It’s often striking, the discrepancy between what gets called “Good News” in the Bible and what we who read it think of it.
Luke’s third chapter is not very long and a lot of it seems kind of boring, because it’s primarily about setting the scene for the beginning of Jesus’ ministry. Amidst an opening that sets the contemporary scene of local political and religious leaders and a closing that recounts a genealogy of Jesus, there’s a short synopsis of John the Baptist’s ministry, continuing the parallel of John and Jesus that starts the story.

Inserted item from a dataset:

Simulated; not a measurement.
{"formula": "WMo3Se4S4", "space_group": "P3m1", "property": "spin–orbit splittings at the band edges", "method": {"name": "r²SCAN with spin–orbit coupling", "program": "dft", "known_error": "In our tests on 11 semiconductors with no atom heavier than tellurium, r²SCAN's split-off energies were typically 5% under the measured ones (in Carrier and Wei, arXiv:cond-mat/0403409), while its gaps are usually too narrow, and its spin splittings have had only one test against measurement (Sakano et al., arXiv:1205.3005)."}, "notes": ["The bands, and so the gap, were made self-consistent with spin–orbit coupling, with no atom moved."], "caution": "The crystal's structure or ground state is in some doubt; see the notes after the results.", "values": {"r²SCAN_gap_without_the_coupling_eV": 0.61, "r²SCAN_gap_with_the_coupling_eV": 0.6, "valence_top_at": "Γ", "conduction_bottom_at": "H", "valence_spin_splitting_meV": 0, "valence_spin_splitting_coefficient_α_eV_Å": "under 0.05", "conduction_spin_splitting_meV": 3}, "structure": {"cell": {"a": 3.235, "c": 25.587}, "sites": [["W", "1a", 0, 0, 0], ["Mo", "1a", 0, 0, 0.4911], ["Mo", "1b", "1/3", "2/3", 0.2416], ["Mo", "1b", "1/3", "2/3", 0.7497], ["Se", "1a", 0, 0, 0.6839], ["Se", "1a", 0, 0, 0.8154], ["Se", "1b", "1/3", "2/3", 0.4254], ["Se", "1b", "1/3", "2/3", 0.5569], ["S", "1a", 0, 0, 0.1815], ["S", "1a", 0, 0, 0.3017], ["S", "1b", "1/3", "2/3", 0.0602], ["S", "1b", "1/3", "2/3", 0.9397]], "relaxed_in": "r²SCAN+rVV10", "starting_structure": "a calculated one from the Alexandria database"}, "ground_state": {"method": "r²SCAN+rVV10", "program": "dft", "energy_above_hull_meV_per_atom": 14, "magnetic_order": "none"}, "notes_on_the_results": {"notes": ["Without the coupling, neither edge is a threefold level that lies clear of the other bands, so no split-off energy is given.", "Spins at the valence edge: the band's two branches lie within 1 meV of each other. Near Γ they have no splitting that is linear in k, or one with a coefficient under 0.05 eV Å. The fit gives about 0.019, which is too small to be resolved here.", "Spins at the conduction edge: the band's two branches lie 3.1 meV apart. The edge is a valley away from the k-points at which time reversal makes them meet, so it has no linear coefficient.", "The remaining notes are on the crystal's structure and ground state.", "At its size, the gap in r²SCAN+rVV10 is typically 20 to 40% too narrow, by our tests, and can be under half the real one."]}, "run_times": {"this_property": ["r²SCAN single point, 2 runs (12 atoms): 10 s (49 k-points) and 20 s (225 k-points) on 4 vCPUs (AMD EPYC).", "r²SCAN single point with band energies (12 atoms, 144 k-points, bands at 122 k-points): 16 s on 16 vCPUs (AMD EPYC).", "r²SCAN single point with band energies, 2 runs (12 atoms, 144 k-points): 20 s (bands at 21 k-points) and 25 s (bands at 38 k-points) on 4 vCPUs (AMD EPYC).", "r²SCAN+SOC single point with band energies (12 atoms, 144 k-points, with a search for the band edges over many further k-points): 55 s on 16 vCPUs (AMD EPYC).", "Together these used 24 vCPU-minutes."]}}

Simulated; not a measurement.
{"formula": "K2PrCl5", "space_group": "Pnma", "property": "phonon spectrum", "method": {"name": "harmonic phonons by finite displacements in r²SCAN+rVV10", "program": "Our DFT code for the forces and phonopy 4.13 for the interpolation, with our own scripts for the force constants and sums", "known_error": "In our tests of r²SCAN on insulators without moments, the highest optical frequency at Γ, without any longitudinal shift, was typically 1.3% from the measured one (91 crystals) and the entropy at 298 K 1.2% (62), with nine in ten within about 6 and 4%, but one soft polar mode was 30% too low."}, "notes": ["The force constants are from frozen waves at 8 distinct wavevectors, on a superlattice that is at least 15 Å across.", "The LO–TO splitting is from Born charges and ε∞ found by perturbation theory in our DFT code with r²SCAN.", "The optical frequencies at Γ are without the shift of the longitudinal modes.", "The sums over the modes are given whether or not the crystal survives to each temperature, and leave out anharmonicity and thermal expansion.", "The sums also lack the part of the 4f electrons that are held in the core.", "An instability between the calculated wavevectors could be missed, as could a weak one to a uniform strain.", "The Debye temperature is that of a Debye spectrum with the same mean frequency, and can lie far from the usual one, which rests on the sound waves.", "The dispersion's lines are in the reciprocal axes of the conventional cell, and run from Γ up to the wave that doubles the primitive cell. A point with * is interpolated, which is least sure for the lowest branches, and can make a real mode imaginary. At ζ = 0 the longitudinal modes have their shift for that direction. Only the lowest and the highest modes are listed, and … stands for the rest.", "Wavevectors q are in the reciprocal axes of the conventional cell.", "Our tests of these vibrations against measurement had no crystal with a partly filled 4f shell in the core.", "The remaining notes are on the crystal's structure and ground state.", "Pr is calculated as trivalent, with its 4f electrons held in the core, so their moment and levels are left out. Its PAW file is pslibrary's, regenerated with an added f projector that was set by agreement with VASP.", "The gap in r²SCAN+rVV10 is usually too narrow, but the 4f levels that are left out, above all Pr's and Tb's, can really lie inside a wide gap, and make the real one narrower still."], "values": {"has_imaginary_modes": false, "highest_frequency_cm-1": 263, "optical_frequencies_at_gamma_cm-1": [44, 46, 47, 48, 56, 56, 68, 69, 70, 72, 74, 79, 80, 81, 83, 84, 84, 84, 85, 89, 92, 98, 99, 100, 101, 101, 103, 104, 105, 109, 111, 111, 113, 113, 115, 116, 118, 122, 123, 123, 124, 125, 125, 129, 134, 134, 135, 139, 141, 142, 145, 147, 148, 149, 150, 156, 157, 157, 157, 157, 160, 167, 167, 167, 173, 174, 177, 182, 185, 191, 194, 198, 201, 201, 205, 206, 206, 206, 209, 214, 214, 219, 220, 221, 221, 223, 224, 226, 238, 240, 245, 251, 253], "highest_longitudinal_frequency_at_gamma_cm-1": 263, "frequencies_at_zone_boundary_cm-1": {"q = (1/2, 0, 0)": [24, 24, 29, 29, 40, 40, 60, 60, 64, 64, 72, 72, 72, 72, 72, 72, 78, 78, 85, 85, 85, 85, 91, 91, 98, 98, 101, 101, 103, 103, 108, 108, 111, 111, 113, 113, 115, 115, 118, 118, 120, 120, 125, 125, 127, 127, 132, 132, 134, 134, 134, 134, 144, 144, 151, 151, 153, 153, 155, 155, 157, 157, 160, 160, 168, 168, 170, 170, 176, 176, 184, 184, 191, 191, 205, 205, 206, 206, 206, 206, 210, 210, 213, 213, 220, 220, 222, 222, 224, 224, 238, 238, 251, 251, 253, 253], "q = (0, 0, 1/2)": [33, 33, 44, 44, 56, 56, 57, 57, 61, 61, 65, 65, 70, 70, 75, 75, 78, 78, 85, 85, 86, 86, 87, 87, 93, 93, 99, 99, 101, 101, 104, 104, 106, 106, 109, 109, 112, 112, 117, 117, 124, 124, 126, 126, 129, 129, 133, 133, 136, 136, 139, 139, 142, 142, 146, 146, 149, 149, 152, 152, 156, 156, 160, 160, 168, 168, 172, 172, 182, 182, 182, 182, 188, 188, 202, 202, 205, 205, 206, 206, 206, 206, 217, 217, 220, 220, 227, 227, 229, 229, 239, 239, 249, 249, 254, 254], "q = (1/2, 0, 1/2)": [40, 40, 45, 45, 56, 56, 58, 58, 59, 59, 66, 66, 67, 67, 78, 78, 78, 78, 80, 80, 89, 89, 90, 90, 92, 92, 96, 96, 103, 103, 105, 105, 105, 105, 107, 107, 113, 113, 116, 116, 121, 121, 126, 126, 132, 132, 132, 132, 134, 134, 139, 139, 143, 143, 145, 145, 147, 147, 153, 153, 155, 155, 160, 160, 170, 170, 176, 176, 177, 177, 182, 182, 193, 193, 205, 205, 205, 205, 206, 206, 211, 211, 214, 214, 217, 217, 220, 220, 231, 231, 239, 239, 250, 250, 255, 255], "q = (1/2, 1/2, 0)": [40, 40, 40, 40, 49, 49, 49, 49, 67, 67, 67, 67, 80, 80, 80, 80, 86, 86, 86, 86, 89, 89, 89, 89, 94, 94, 94, 94, 103, 103, 103, 103, 108, 108, 108, 108, 119, 119, 119, 119, 122, 122, 122, 122, 128, 128, 128, 128, 133, 133, 133, 133, 146, 146, 146, 146, 149, 149, 149, 149, 165, 165, 165, 165, 171, 171, 171, 171, 184, 184, 184, 184, 189, 189, 189, 189, 206, 206, 206, 206, 215, 215, 215, 215, 219, 219, 219, 219, 233, 233, 233, 233, 256, 256, 256, 256], "q = (0, 1/2, 0)": [42, 42, 46, 46, 48, 48, 53, 53, 61, 61, 64, 64, 74, 74, 79, 79, 84, 84, 85, 85, 87, 87, 95, 95, 97, 97, 100, 100, 102, 102, 105, 105, 107, 107, 110, 110, 115, 115, 115, 115, 121, 121, 123, 123, 127, 127, 132, 132, 132, 132, 137, 137, 140, 140, 146, 146, 149, 149, 155, 155, 163, 163, 167, 167, 169, 169, 171, 171, 178, 178, 184, 184, 189, 189, 191, 191, 204, 204, 205, 205, 215, 215, 216, 216, 221, 221, 222, 222, 231, 231, 234, 234, 253, 253, 257, 257], "q = (0, 1/2, 1/2)": [43, 43, 48, 48, 49, 49, 56, 56, 65, 65, 67, 67, 75, 75, 78, 78, 81, 81, 84, 84, 84, 84, 90, 90, 92, 92, 94, 94, 98, 98, 108, 108, 108, 108, 116, 116, 117, 117, 120, 120, 120, 120, 124, 124, 129, 129, 129, 129, 134, 134, 139, 139, 142, 142, 148, 148, 149, 149, 152, 152, 158, 158, 159, 159, 167, 167, 169, 169, 176, 176, 180, 180, 190, 190, 193, 193, 206, 206, 206, 206, 215, 215, 215, 215, 219, 219, 223, 223, 231, 231, 240, 240, 253, 253, 256, 256], "q = (1/2, 1/2, 1/2)": [43, 43, 43, 43, 55, 55, 55, 55, 66, 66, 66, 66, 74, 74, 74, 74, 81, 81, 81, 81, 90, 90, 90, 90, 95, 95, 95, 95, 104, 104, 104, 104, 111, 111, 111, 111, 116, 116, 116, 116, 123, 123, 123, 123, 130, 130, 130, 130, 141, 141, 141, 141, 142, 142, 142, 142, 149, 149, 149, 149, 160, 160, 160, 160, 169, 169, 169, 169, 178, 178, 178, 178, 191, 191, 191, 191, 204, 204, 204, 204, 216, 216, 216, 216, 220, 220, 220, 220, 239, 239, 239, 239, 253, 253, 253, 253]}, "dispersion_cm-1": {"(ζ, 0, 0)": {"ζ = 0": [0, 0, 0, 45, 46, 47, 48, 56, 56, 68, 69, 70, 72, 74, 79, 80, 81, "…", 240, 245, 250, 253, 258], "ζ = 1/4*": [12, 15, 21, 36, 40, 47, 56, 57, 59, 67, 70, 70, 70, 73, 77, "…", 239, 248, 251, 253, 256], "ζ = 1/2": [24, 24, 29, 29, 40, 40, 60, 60, 64, 64, 71, 71, 72, 72, 72, 72, 78, 78, 85, 85, 85, 85, 91, 91, 98, 98, 101, 101, 103, 103, "…", 222, 222, 223, 223, 238, 238, 251, 251, 253, 253]}, "(0, ζ, 0)": {"ζ = 0": [0, 0, 0, 44, 46, 47, 48, 56, 56, 68, 69, 70, 72, 74, 79, 80, 81, "…", 240, 245, 251, 253, 259], "ζ = 1/4*": [22, 24, 38, 47, 47, 50, 51, 56, 59, 63, 66, 66, 70, 74, 76, 80, "…", 241, 244, 253, 255, 259], "ζ = 1/2": [42, 42, 46, 46, 48, 48, 53, 53, 61, 61, 64, 64, 73, 73, 79, 79, 84, 84, 85, 85, 87, 87, 95, 95, 97, 97, 100, 100, 102, 102, "…", 221, 221, 231, 231, 234, 234, 253, 253, 257, 257]}, "(0, 0, ζ)": {"ζ = 0": [0, 0, 0, 44, 46, 48, 48, 56, 56, 68, 69, 70, 72, 74, 79, 80, 81, "…", 240, 245, 251, 252, 263], "ζ = 1/4*": [19, 25, 37, 44, 47, 48, 53, 56, 57, 62, 68, 71, 71, 73, 76, "…", 238, 239, 241, 252, 252, 260], "ζ = 1/2": [33, 33, 44, 44, 56, 56, 57, 57, 61, 61, 65, 65, 71, 71, 75, 75, 78, 78, 85, 85, 86, 86, 87, 87, 93, 93, 99, 99, 101, 101, "…", 227, 227, 229, 229, 239, 239, 249, 249, 254, 254]}}, "density_of_states": {"bin_width_cm-1": 20, "percent_of_modes": [0, 2, 6, 9, 12, 12, 13, 10, 9, 6, 11, 6, 5, 0]}, "mean_frequency_cm-1": 139, "mean_frequency_by_element_cm-1": {"K": 113, "Pr": 117, "Cl": 154}, "debye_temperature_of_the_mean_frequency_K": 267, "widest_gap_cm-1": 0, "zero_point_energy_meV_per_atom": 25.9, "vibrational_free_energy_meV_per_atom": {"50 K": 25, "100 K": 20, "200 K": -3, "298 K": -37, "600 K": -186, "1000 K": -443}, "vibrational_entropy_J_per_K_mol_atoms": {"50 K": 5.0, "100 K": 14.4, "200 K": 28.7, "298 K": 38.1, "600 K": 55.1, "1000 K": 67.7}, "isochoric_heat_capacity_J_per_K_mol_atoms": {"50 K": 9.3, "100 K": 17.8, "200 K": 22.7, "298 K": 23.9, "600 K": 24.7, "1000 K": 24.8}, "isochoric_specific_heat_at_298_K_J_per_g_K": 0.482, "mean_on_site_force_constant_N_per_m": {"K": 32, "Pr": 155, "Cl": 57}, "rms_displacement_along_one_axis_at_298_K_Å": {"K": 0.151, "Pr": 0.112, "Cl": 0.139}, "rms_displacement_along_one_axis_at_0_K_Å": {"K": 0.066, "Pr": 0.039, "Cl": 0.062}, "rms_displacement_by_axis_at_298_K_Å": {"K": {"a": 0.152, "b": 0.143, "c": 0.158}, "Pr": {"a": 0.124, "b": 0.1, "c": 0.111}, "Cl": {"a": 0.148, "b": 0.134, "c": 0.134}}}, "structure": {"cell": {"a": 12.538, "b": 8.75, "c": 7.908}, "sites": [["K", "8d", 0.1718, 0.0058, 0.0524], ["Pr", "4c", 0.0075, 0.25, 0.5799], ["Cl", "4c", 0.0057, 0.25, 0.9344], ["Cl", "4c", 0.184, 0.25, 0.3664], ["Cl", "4c", 0.2898, 0.25, 0.8319], ["Cl", "8d", 0.0796, 0.545, 0.6692]], "relaxed_in": "r²SCAN+rVV10", "starting_structure": "a calculated one from the Materials Project"}, "ground_state": {"method": "r²SCAN+rVV10", "program": "our DFT code", "energy_above_hull_meV_per_atom": 0, "magnetic_order_without_4f_moments": "none"}, "notes_on_the_results": {"notes": ["The zone's boundary is listed only where a wave doubles the cell. The softest mode there has 43% of its kinetic energy on Cl, 36% on Pr and 21% on K, and moves the atoms mostly along c.", "The spectrum has no gap wider than 6 cm⁻¹."]}, "run_times": {"this_property": ["Our DFT code, r²SCAN+rVV10 single point (32 atoms, 16 k-points): 34 s on 4 vCPUs (AMD EPYC).", "Our DFT code, r²SCAN+rVV10 single point, 120 runs: from 13 s (32 atoms, 16 k-points) to 56 s (64 atoms, 8 k-points) on 16 vCPUs (AMD EPYC), summing to 57 min.", "Our DFT code, r²SCAN DFPT permittivity and Born charges with their ground state (32 atoms, 18 k-points): 4.8 min on 16 vCPUs (AMD EPYC).", "phonopy, phonon spectrum and thermal properties from given force constants (32 atoms): 5 s on 4 vCPUs (AMD EPYC).", "phonopy, phonon density of states from given force constants (32 atoms): 2 s on 4 vCPUs (AMD EPYC).", "phonopy, phonon dispersion from given force constants (32 atoms): 2 s on 4 vCPUs (AMD EPYC).", "Together these used 17 vCPU-hours."]}}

(With apologies to those who believe that the divine inspiration of Scripture extends to factuality, the opening historical references definitely aren’t reconcilable to contemporary histories, and the genealogy includes lots of unverifiable references as well as significant differences from Matthew’s version. If you need to try to find ways to make Luke’s history true, from a factual sense, I won’t stand in your way, but I’m sticking with the larger point that Luke didn’t write his Gospel as a modern history; his claims aren’t bound by whether they are verifiably accurate, but by whether they set the scene. Jesus was a real person at a particular time and place. And using a convention (genealogy) that would have been understood by contemporary readers in the Greek world and drawing on the lineage of the Hebrew world, Jesus traces his origin back to the beginning of humanity and to God Himself. That’s the point of all those hard-to-pronounce names.)
But it’s in the in-between that there’s a challenging stretch worth noting. I can never read John the Baptist’s preaching in the Gospels without hearing the Southern translation of The Cotton Patch Gospel, the Tom Key musical with music and lyrics by Harry Chapin. (For which, sadly, I’ve never found a DVD.) If you can find a copy of a performance somewhere, go get it; all we have is a slightly warped VHS tape, the script, and the soundtrack on iTunes. It’s worth all of that, and more. John the Baptist is a manic, rockin’, country preacher complete with his own chainsaw.
What grabs me here, though, especially after finishing James so recently, is what John says between his fire-and-brimstone threats. After calling his listeners “sons of snakes” and threatening them with getting cut down and thrown in the fire like a fruitless tree, he gets asked “What should we do?”
“Whoever has two shirts must give one to the man who has none, and whoever has food must share it.” (3:11) If you’re in a position of political authority, don’t use it to enrich yourself. If you’re in a position of military or police power, don’t use it to shake down the people you serve. Be content.
That’s striking for at least three reasons. First, I have more than two shirts and enough food, and my guess is if you opened your closet and pantry, you’d find the same. We know people, whether they’re in Lake Charles, La., or Kampala, Uganda, who literally can’t say that. Plus many more in our own communities who are jobless and at risk of eviction. This is not a theoretical command, this sharing thing.
Second, Luke’s John is hyper focused on greed as the barrier between us and righteousness. (Luke is the only gospel-writer to include John’s ethical message.) Sure, John loses his head for criticizing the adultery of the local ruler, but in this only section that puts ethical commands in John’s mouth, they are all about greed: taking more than is yours, holding on to more than you need, denying those who have real needs. For Luke’s John, this isn’t one of a long list of sins; this is the heart of all sin.
Third, John’s hard message is received as Good News. “People’s hopes began to rise,” (3:15). “In many different ways John preached the Good News to the people and urged them to change their ways,” (3:18).
For those of us who are comfortable, with enough shirts and enough food, this doesn’t land as such good news. But if John is right, and the divine chainsaw is already revving up, we should learn to embrace it.